§ Task requirements:
1 > Using the manual page on WAPBL, give brief answers to the following:
(a) Which header file does the synopsis include?
(b) What are the batches called into which writes are grouped in memory?
(c) To what is a transaction written when it is full?
2 > Decide whether each statement below agrees with the manual page on WAPBL, answering yes or no and quoting the deciding words exactly.
(a) Logical file system operations are stored in the log.
(b) The log to which physical blocks are first written is bounded in size.
(c) Once a transaction has been written to disk, its writes are submitted to disk synchronously.

I would appreciate any donations. Wishlist or send e-mail type donations to maekawa AT daemon-systems.org.

Thank you.


WAPBL(9)                   Kernel Developer's Manual                  WAPBL(9)

NAME
     WAPBL, wapbl_start, wapbl_stop, wapbl_begin, wapbl_end, wapbl_flush,
     wapbl_discard, wapbl_add_buf, wapbl_remove_buf, wapbl_resize_buf,
     wapbl_register_inode, wapbl_unregister_inode,
     wapbl_register_deallocation, wapbl_jlock_assert, wapbl_junlock_assert -
     write-ahead physical block logging for file systems

SYNOPSIS
     #include <sys/wapbl.h>

     typedef void (*wapbl_flush_fn_t)(struct mount *, daddr_t *, int *, int);

     int
     wapbl_start(struct wapbl **wlp, struct mount *mp, struct vnode *devvp,
         daddr_t off, size_t count, size_t blksize, struct wapbl_replay *wr,
         wapbl_flush_fn_t flushfn, wapbl_flush_fn_t flushabortfn);

     int
     wapbl_stop(struct wapbl *wl, int force);

     int
     wapbl_begin(struct wapbl *wl, const char *file, int line);

     void
     wapbl_end(struct wapbl *wl);

     int
     wapbl_flush(struct wapbl *wl, int wait);

     void
     wapbl_discard(struct wapbl *wl);

     void
     wapbl_add_buf(struct wapbl *wl, struct buf *bp);

     void
     wapbl_remove_buf(struct wapbl *wl, struct buf *bp);

     void
     wapbl_resize_buf(struct wapbl *wl, struct buf *bp, long oldsz,
         long oldcnt);

     void
     wapbl_register_inode(struct wapbl *wl, ino_t ino, mode_t mode);

     void
     wapbl_unregister_inode(struct wapbl *wl, ino_t ino, mode_t mode);

     void
     wapbl_register_deallocation(struct wapbl *wl, daddr_t blk, int len);

     void
     wapbl_jlock_assert(struct wapbl *wl);

     void
     wapbl_junlock_assert(struct wapbl *wl);

DESCRIPTION
     WAPBL, or write-ahead physical block logging, is an abstraction for file
     systems to write physical blocks in the buffercache(9) to a bounded-size
     log first before their real destinations on disk.  The name means:

         logging         batches of writes are issued atomically via a log

         physical block  only physical blocks, not logical file system
                         operations, are stored in the log

         write-ahead     before writing a block to disk, its new content,
                         rather than its old content for roll-back, is
                         recorded in the log

     When a file system using WAPBL issues writes (as in bwrite(9) or
     bdwrite(9)), they are grouped in batches called transactions in memory,
     which are serialized to be consistent with program order before WAPBL
     submits them to disk atomically.

     Thus, within a transaction, after one write, another write need not wait
     for disk I/O, and if the system is interrupted, e.g. by a crash or by
     power failure, either both writes will appear on disk, or neither will.

     When a transaction is full, it is written to a circular buffer on disk
     called the log.  When the transaction has been written to disk, every
     write in the transaction is submitted to disk asynchronously.  Finally,
     the file system may issue new writes via WAPBL once enough writes
     submitted to disk have completed.

§ Stored data:
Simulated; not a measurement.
{"formula": "Cr3Sn2Se8", "space_group": "C2/m", "property": "magnetic moments under pressure", "method": {"name": "r²SCAN, from cells of slightly less and more volume with the shape and atoms relaxed, at 0 K", "program": "dft", "known_error": "In our tests of r²SCAN on three strongly magnetic metals, the net moment's fall with pressure was within 12% of the measured one in two of them, but three times too small in YFe₂, and in 29 crystals whose d ln m/d ln V was 1 or more, another meta-GGA found no magnetic order in half, and typically differed by a factor of two in the rest."}, "notes": ["The values leave out spin–orbit coupling.", "The remaining notes are on the crystal's structure and ground state.", "Without a U, r²SCAN can turn an insulating sulfide or selenide with moments into a metal, as r²SCAN did GaV₄S₈ in our tests, though most such metals had no gap in HSE06 either.", "r²SCAN can give a metal moments that are too large, or that the real one lacks, and can choose the wrong order."], "caution": "The crystal's structure or ground state is in some doubt; see the notes after the results.", "values": {"log_moment_slope_with_log_volume": 0.31, "hydrostatic_bulk_modulus_GPa": 41.0}, "structure": {"cell": {"a": 13.28, "b": 7.543, "c": 6.471, "beta": 108.34}, "sites": [["Cr", "2a", 0, 0, 0], ["Cr", "4h", 0, 0.2502, 0.5], ["Sn", "4i", 0.2449, 0, 0.4757], ["Se", "4i", 0.1101, 0, 0.7333], ["Se", "4i", 0.3877, 0, 0.2732], ["Se", "8j", 0.1123, 0.2461, 0.2453]], "relaxed_in": "r²SCAN", "starting_structure": "a calculated one from the Alexandria database"}, "ground_state": {"method": "r²SCAN", "program": "dft", "energy_above_hull_meV_per_atom": 37, "magnetic_order": "antiferromagnetic"}, "notes_on_the_results": {"notes": ["With 2% less and more volume (steps of 0.02 in ln V), and the shape and atoms relaxed, in the same magnetic order, the pressure changes by +0.86 and −0.78 GPa, which is a bulk modulus of 41.0 GPa. Each 1% of volume changes a by 0.20%, b by 0.29% and c by 0.51%, and the angles too.", "The integral of the spin density's size, which is 0.86 μB per atom, changes by −0.61% when squeezed and by +0.61% when stretched, so d ln m/d ln V is 0.31.", "The remaining notes are on the crystal's structure and ground state.", "In its magnetic order, a distortion shifts atoms by up to 0.05 Å, which is averaged out in the structure that is given."]}, "run_times": {"this_property": ["r²SCAN relaxation in a fixed cell, 7 runs (26 atoms, 160 k-points, spin-polarised): from 2.1 min (1 step) to 6.3 min (5 steps) on 16 vCPUs (AMD EPYC), summing to 36 min."]}}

§ Solutions:
1 >
(a) <sys/wapbl.h>
(b) Transactions
(c) A circular buffer on disk called the log

2 >
(a) No: "only physical blocks, not logical file system operations, are stored in the log"
(b) Yes: "to a bounded-size log first before their real destinations on disk"
(c) No: "every write in the transaction is submitted to disk asynchronously"